- _Exercise instructions_
Among the lines of data below, reproduce only those from the one with "Calculations on a 2D" through the one with "With HSE06, we obtain for the", exactly as they stand, both ends included.

- _Records shown_

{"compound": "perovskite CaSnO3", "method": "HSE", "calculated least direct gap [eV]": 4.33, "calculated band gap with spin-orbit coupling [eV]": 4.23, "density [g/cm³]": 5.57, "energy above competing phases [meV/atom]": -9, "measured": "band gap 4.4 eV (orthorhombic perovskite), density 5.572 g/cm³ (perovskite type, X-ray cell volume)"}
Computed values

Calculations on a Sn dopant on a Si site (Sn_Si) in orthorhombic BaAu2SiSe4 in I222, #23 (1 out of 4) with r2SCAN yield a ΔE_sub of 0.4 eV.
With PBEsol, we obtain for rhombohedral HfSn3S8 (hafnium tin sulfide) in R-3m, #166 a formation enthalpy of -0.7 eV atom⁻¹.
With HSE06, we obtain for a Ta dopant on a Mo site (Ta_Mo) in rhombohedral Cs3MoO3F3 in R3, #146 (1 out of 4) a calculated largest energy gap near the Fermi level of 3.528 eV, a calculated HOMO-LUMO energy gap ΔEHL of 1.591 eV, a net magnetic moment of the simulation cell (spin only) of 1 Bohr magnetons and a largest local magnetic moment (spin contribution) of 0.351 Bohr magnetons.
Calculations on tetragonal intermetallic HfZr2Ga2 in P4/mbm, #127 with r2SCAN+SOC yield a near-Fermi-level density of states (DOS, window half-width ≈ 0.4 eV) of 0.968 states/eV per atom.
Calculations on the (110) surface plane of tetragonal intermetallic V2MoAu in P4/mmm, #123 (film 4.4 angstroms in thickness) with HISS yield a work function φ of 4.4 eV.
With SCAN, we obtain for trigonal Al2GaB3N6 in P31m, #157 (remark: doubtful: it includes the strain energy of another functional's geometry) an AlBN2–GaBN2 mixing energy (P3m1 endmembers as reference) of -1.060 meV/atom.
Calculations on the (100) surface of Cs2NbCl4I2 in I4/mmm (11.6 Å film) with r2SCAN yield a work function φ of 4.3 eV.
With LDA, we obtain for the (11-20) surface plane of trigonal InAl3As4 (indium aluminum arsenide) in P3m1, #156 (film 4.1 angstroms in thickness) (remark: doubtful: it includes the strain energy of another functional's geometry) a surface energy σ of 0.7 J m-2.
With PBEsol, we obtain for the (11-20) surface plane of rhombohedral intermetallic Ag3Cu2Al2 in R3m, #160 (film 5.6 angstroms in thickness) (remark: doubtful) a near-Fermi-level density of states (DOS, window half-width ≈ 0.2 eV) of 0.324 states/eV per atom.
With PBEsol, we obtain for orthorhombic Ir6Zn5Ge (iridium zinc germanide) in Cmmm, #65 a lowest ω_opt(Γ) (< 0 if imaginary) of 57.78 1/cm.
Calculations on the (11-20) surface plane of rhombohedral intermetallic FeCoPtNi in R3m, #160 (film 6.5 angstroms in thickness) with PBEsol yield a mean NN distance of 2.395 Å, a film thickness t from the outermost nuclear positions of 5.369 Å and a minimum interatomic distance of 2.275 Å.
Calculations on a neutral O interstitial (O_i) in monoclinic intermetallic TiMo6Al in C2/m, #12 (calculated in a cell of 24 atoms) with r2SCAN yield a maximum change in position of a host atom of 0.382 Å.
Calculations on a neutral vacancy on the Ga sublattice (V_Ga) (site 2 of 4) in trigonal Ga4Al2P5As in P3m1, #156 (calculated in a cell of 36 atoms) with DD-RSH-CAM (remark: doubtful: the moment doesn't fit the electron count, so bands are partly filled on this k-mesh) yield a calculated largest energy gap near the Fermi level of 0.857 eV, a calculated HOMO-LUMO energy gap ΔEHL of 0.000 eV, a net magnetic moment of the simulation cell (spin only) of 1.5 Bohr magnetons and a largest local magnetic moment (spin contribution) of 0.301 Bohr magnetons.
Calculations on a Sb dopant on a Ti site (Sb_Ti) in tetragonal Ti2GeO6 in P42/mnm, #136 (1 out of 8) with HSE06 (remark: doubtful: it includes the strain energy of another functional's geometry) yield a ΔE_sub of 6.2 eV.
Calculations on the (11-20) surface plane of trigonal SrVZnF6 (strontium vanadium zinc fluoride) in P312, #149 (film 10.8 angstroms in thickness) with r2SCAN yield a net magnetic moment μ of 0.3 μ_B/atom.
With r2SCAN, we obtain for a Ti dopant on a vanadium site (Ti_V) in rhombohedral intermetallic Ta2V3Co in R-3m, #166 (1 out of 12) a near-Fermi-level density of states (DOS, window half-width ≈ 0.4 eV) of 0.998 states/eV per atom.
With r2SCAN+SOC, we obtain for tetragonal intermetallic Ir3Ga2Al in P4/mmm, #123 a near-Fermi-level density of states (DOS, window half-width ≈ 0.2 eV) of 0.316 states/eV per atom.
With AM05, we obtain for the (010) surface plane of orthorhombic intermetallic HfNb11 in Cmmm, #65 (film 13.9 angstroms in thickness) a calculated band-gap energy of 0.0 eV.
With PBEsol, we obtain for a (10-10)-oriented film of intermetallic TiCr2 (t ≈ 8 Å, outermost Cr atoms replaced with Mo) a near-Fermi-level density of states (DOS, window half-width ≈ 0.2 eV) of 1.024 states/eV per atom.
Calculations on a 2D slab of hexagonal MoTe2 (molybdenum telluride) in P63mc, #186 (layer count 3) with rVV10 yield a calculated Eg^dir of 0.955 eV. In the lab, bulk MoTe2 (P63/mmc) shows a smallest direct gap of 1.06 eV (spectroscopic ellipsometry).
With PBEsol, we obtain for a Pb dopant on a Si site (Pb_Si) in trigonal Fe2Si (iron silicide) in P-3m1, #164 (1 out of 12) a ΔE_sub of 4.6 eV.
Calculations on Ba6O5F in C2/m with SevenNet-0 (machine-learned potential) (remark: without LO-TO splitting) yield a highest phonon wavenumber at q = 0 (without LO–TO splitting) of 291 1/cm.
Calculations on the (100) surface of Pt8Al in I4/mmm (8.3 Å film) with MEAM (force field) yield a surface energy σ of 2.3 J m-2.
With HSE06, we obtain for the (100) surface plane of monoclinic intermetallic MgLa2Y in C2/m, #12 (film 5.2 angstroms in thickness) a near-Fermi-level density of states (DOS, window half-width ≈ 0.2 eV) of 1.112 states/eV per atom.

==

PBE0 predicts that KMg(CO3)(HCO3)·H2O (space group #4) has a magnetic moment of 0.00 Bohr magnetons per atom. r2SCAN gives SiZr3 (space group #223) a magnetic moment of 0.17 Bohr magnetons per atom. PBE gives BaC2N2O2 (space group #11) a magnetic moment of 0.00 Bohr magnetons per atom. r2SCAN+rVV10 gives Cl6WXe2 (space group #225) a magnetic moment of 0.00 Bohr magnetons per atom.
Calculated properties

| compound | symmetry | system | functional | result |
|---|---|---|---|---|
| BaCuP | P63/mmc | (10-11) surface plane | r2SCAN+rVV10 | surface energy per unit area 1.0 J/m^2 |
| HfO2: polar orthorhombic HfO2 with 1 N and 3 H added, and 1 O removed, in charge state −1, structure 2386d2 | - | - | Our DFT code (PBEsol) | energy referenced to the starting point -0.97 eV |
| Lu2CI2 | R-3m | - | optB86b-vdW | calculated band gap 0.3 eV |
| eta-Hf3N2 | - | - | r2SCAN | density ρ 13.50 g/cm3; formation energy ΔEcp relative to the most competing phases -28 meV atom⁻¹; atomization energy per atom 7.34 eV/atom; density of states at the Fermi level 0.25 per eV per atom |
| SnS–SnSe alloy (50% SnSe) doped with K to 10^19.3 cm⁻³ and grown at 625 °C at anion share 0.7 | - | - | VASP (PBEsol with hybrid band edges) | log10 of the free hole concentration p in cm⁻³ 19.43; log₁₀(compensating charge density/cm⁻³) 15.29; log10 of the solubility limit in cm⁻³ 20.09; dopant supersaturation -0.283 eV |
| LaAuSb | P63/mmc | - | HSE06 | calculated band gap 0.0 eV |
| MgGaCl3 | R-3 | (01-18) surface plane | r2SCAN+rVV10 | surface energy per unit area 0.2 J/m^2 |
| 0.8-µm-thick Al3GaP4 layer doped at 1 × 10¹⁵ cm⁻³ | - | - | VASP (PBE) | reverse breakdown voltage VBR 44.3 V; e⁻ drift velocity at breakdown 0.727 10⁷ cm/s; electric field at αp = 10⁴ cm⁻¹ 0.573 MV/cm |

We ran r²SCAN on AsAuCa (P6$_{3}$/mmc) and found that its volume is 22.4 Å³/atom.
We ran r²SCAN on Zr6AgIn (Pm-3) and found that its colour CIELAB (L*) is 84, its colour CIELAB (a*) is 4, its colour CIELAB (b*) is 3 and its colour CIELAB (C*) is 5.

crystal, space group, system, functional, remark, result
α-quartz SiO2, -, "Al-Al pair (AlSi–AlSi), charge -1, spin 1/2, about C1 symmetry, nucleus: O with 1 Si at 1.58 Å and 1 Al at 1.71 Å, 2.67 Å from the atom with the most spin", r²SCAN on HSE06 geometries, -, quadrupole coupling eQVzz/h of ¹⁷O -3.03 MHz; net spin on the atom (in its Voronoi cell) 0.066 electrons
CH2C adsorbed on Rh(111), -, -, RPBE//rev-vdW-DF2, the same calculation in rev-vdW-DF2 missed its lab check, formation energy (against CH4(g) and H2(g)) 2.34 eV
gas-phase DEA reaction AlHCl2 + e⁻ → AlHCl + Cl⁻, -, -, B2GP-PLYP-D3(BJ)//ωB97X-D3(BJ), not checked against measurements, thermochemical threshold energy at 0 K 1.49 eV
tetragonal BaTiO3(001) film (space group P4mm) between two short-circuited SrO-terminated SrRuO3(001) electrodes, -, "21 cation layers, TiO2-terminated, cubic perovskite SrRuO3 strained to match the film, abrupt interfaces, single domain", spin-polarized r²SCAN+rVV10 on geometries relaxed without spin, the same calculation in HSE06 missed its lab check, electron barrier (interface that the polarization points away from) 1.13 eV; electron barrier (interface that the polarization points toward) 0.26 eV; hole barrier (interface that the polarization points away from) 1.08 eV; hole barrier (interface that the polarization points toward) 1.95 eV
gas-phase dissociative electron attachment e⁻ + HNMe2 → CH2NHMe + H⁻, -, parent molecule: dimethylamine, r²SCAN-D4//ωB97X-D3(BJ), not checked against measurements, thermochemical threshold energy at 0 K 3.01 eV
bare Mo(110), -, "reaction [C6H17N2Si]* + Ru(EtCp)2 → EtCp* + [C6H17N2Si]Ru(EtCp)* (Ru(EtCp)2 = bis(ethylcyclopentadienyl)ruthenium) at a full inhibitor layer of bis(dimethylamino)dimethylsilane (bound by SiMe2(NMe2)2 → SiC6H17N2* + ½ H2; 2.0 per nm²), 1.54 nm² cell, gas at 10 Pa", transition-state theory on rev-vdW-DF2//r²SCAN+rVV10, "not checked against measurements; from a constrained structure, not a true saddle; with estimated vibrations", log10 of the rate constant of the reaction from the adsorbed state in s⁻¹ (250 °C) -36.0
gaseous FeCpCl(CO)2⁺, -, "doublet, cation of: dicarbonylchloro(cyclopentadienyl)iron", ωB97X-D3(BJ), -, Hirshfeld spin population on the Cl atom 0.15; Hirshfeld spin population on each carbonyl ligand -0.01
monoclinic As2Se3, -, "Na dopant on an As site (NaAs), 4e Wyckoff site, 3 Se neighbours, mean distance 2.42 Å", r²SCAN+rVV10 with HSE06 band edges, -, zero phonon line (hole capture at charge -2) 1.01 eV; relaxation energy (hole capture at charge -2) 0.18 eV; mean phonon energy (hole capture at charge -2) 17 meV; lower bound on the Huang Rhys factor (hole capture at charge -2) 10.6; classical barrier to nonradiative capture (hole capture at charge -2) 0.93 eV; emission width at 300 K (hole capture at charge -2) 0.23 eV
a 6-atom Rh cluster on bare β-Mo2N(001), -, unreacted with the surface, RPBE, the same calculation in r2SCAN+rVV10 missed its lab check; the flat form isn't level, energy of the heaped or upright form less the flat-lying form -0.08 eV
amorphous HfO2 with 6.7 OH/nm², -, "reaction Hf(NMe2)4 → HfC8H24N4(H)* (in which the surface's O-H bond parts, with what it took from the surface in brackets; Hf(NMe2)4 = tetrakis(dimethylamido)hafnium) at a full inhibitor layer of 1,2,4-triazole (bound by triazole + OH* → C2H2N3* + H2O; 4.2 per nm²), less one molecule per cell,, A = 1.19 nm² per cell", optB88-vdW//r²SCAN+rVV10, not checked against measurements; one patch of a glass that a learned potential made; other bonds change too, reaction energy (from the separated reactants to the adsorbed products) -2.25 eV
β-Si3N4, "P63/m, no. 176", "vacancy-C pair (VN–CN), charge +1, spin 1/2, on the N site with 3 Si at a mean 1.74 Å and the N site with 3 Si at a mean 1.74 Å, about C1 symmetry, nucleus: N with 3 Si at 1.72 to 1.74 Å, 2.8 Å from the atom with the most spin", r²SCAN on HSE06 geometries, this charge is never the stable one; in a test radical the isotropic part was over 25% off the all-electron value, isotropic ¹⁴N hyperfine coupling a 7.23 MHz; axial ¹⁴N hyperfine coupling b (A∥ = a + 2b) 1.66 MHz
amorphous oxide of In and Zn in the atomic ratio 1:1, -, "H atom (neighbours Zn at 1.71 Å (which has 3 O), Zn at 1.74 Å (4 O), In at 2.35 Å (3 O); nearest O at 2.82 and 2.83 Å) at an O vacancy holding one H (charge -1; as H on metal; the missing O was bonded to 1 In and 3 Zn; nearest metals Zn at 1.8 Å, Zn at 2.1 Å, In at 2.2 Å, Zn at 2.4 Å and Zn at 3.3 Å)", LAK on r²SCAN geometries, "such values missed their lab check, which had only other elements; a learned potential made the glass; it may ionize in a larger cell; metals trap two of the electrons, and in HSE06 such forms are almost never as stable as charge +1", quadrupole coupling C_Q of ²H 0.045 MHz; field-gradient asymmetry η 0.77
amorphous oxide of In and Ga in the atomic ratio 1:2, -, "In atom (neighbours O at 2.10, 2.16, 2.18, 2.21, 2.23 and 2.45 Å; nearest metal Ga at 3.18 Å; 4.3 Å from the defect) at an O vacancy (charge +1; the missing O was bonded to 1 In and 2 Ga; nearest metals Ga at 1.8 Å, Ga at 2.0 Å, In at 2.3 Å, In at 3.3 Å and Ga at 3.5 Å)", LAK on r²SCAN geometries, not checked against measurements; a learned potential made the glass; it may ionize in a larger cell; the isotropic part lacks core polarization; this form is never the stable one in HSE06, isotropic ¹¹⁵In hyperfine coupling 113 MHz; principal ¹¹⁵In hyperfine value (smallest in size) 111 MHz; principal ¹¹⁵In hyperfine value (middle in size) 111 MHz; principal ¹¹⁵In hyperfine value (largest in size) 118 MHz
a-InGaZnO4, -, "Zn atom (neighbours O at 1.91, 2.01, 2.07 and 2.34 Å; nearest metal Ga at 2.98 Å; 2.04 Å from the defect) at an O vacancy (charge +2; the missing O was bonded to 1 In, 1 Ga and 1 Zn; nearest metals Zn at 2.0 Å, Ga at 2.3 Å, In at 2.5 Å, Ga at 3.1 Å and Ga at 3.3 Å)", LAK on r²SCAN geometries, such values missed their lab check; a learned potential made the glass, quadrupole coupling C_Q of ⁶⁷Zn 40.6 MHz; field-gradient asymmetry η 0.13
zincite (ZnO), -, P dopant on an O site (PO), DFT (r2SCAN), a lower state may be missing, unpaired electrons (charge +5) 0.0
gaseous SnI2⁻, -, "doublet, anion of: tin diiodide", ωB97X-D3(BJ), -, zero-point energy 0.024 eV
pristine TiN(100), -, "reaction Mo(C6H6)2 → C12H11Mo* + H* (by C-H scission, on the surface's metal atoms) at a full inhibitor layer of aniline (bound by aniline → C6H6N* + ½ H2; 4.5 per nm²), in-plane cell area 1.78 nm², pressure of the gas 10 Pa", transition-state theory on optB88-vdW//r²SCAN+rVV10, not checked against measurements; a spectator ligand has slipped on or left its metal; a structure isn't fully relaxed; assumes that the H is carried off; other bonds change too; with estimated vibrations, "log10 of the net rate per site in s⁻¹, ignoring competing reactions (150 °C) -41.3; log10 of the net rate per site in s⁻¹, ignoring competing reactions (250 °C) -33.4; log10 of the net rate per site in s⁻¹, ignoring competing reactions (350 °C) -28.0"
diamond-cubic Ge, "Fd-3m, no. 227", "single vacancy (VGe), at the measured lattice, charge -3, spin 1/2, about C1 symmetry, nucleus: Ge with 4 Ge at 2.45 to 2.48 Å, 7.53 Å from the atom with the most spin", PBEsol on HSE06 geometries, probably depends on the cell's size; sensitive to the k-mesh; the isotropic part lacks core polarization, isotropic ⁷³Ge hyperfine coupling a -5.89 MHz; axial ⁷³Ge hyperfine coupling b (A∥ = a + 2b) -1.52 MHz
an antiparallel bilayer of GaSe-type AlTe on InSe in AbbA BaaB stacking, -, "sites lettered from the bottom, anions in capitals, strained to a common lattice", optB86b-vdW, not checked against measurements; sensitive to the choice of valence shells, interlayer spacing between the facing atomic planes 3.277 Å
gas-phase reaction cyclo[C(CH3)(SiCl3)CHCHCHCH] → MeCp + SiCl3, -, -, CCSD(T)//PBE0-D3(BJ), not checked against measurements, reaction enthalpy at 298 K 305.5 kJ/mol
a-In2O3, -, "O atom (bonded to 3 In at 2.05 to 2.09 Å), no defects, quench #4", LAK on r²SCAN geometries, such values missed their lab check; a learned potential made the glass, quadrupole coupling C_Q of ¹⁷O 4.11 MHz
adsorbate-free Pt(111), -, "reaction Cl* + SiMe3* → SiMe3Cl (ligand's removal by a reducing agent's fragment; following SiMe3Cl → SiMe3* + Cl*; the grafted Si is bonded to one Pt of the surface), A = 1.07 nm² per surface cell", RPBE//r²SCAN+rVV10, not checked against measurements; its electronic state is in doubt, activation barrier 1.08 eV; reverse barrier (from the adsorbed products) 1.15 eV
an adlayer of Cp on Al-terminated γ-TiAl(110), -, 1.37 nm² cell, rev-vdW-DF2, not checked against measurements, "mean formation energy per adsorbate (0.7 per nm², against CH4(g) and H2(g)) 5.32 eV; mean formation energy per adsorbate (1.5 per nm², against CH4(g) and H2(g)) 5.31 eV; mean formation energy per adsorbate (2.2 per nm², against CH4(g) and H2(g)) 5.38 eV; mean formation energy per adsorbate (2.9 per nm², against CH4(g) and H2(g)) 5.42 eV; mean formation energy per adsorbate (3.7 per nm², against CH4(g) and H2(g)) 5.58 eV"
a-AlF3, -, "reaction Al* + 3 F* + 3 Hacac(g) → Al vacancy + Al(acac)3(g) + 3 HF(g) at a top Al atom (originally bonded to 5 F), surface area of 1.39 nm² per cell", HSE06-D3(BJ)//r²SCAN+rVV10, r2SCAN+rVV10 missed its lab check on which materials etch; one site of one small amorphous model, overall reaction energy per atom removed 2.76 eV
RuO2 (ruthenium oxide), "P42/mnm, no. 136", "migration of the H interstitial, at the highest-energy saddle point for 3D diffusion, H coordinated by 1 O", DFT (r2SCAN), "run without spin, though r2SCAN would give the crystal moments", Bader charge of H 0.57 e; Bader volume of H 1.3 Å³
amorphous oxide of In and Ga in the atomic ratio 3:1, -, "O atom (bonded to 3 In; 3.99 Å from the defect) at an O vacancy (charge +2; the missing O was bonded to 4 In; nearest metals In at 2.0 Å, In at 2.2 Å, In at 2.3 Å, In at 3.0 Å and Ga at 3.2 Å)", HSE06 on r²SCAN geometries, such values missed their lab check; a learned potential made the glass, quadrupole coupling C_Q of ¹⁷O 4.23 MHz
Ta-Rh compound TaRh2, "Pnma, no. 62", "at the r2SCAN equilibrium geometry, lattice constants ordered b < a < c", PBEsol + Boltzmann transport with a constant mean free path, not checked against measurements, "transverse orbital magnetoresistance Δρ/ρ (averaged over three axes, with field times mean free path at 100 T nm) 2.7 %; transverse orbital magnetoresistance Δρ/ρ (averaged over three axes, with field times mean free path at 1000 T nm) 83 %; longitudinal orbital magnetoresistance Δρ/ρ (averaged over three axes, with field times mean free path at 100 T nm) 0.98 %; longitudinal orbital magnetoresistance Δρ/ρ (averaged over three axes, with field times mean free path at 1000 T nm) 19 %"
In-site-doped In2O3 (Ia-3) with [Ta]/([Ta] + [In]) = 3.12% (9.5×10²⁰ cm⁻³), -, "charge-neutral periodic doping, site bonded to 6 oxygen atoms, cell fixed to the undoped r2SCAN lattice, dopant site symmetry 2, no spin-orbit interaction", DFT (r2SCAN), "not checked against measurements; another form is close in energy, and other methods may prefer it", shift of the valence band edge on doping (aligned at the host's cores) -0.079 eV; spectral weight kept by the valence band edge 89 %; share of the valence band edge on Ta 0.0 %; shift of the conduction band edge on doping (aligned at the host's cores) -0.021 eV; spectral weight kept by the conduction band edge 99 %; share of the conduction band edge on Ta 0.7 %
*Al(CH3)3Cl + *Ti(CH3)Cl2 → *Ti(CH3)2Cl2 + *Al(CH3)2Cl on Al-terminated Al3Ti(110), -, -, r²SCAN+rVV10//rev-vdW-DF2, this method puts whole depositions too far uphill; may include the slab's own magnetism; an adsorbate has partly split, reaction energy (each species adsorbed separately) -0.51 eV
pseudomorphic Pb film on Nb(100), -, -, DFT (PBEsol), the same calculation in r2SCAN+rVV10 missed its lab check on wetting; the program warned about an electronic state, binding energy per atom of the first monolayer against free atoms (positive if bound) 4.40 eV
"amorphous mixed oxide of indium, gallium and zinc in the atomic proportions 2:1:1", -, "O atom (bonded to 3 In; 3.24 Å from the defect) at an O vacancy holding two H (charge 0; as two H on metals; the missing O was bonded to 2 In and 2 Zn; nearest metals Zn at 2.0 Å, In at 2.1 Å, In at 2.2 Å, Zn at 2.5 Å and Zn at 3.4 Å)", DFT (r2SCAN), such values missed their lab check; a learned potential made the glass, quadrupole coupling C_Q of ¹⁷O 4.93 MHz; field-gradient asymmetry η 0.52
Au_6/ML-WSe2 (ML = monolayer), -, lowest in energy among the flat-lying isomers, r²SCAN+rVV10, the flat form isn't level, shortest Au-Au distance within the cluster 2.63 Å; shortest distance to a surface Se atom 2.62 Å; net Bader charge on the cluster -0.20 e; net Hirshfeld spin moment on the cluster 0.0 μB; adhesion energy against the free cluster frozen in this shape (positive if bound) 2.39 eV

- _Response box_
Calculations on a 2D slab of hexagonal MoTe2 (molybdenum telluride) in P63mc, #186 (layer count 3) with rVV10 yield a calculated Eg^dir of 0.955 eV. In the lab, bulk MoTe2 (P63/mmc) shows a smallest direct gap of 1.06 eV (spectroscopic ellipsometry).
With PBEsol, we obtain for a Pb dopant on a Si site (Pb_Si) in trigonal Fe2Si (iron silicide) in P-3m1, #164 (1 out of 12) a ΔE_sub of 4.6 eV.
Calculations on Ba6O5F in C2/m with SevenNet-0 (machine-learned potential) (remark: without LO-TO splitting) yield a highest phonon wavenumber at q = 0 (without LO–TO splitting) of 291 1/cm.
Calculations on the (100) surface of Pt8Al in I4/mmm (8.3 Å film) with MEAM (force field) yield a surface energy σ of 2.3 J m-2.
With HSE06, we obtain for the (100) surface plane of monoclinic intermetallic MgLa2Y in C2/m, #12 (film 5.2 angstroms in thickness) a near-Fermi-level density of states (DOS, window half-width ≈ 0.2 eV) of 1.112 states/eV per atom.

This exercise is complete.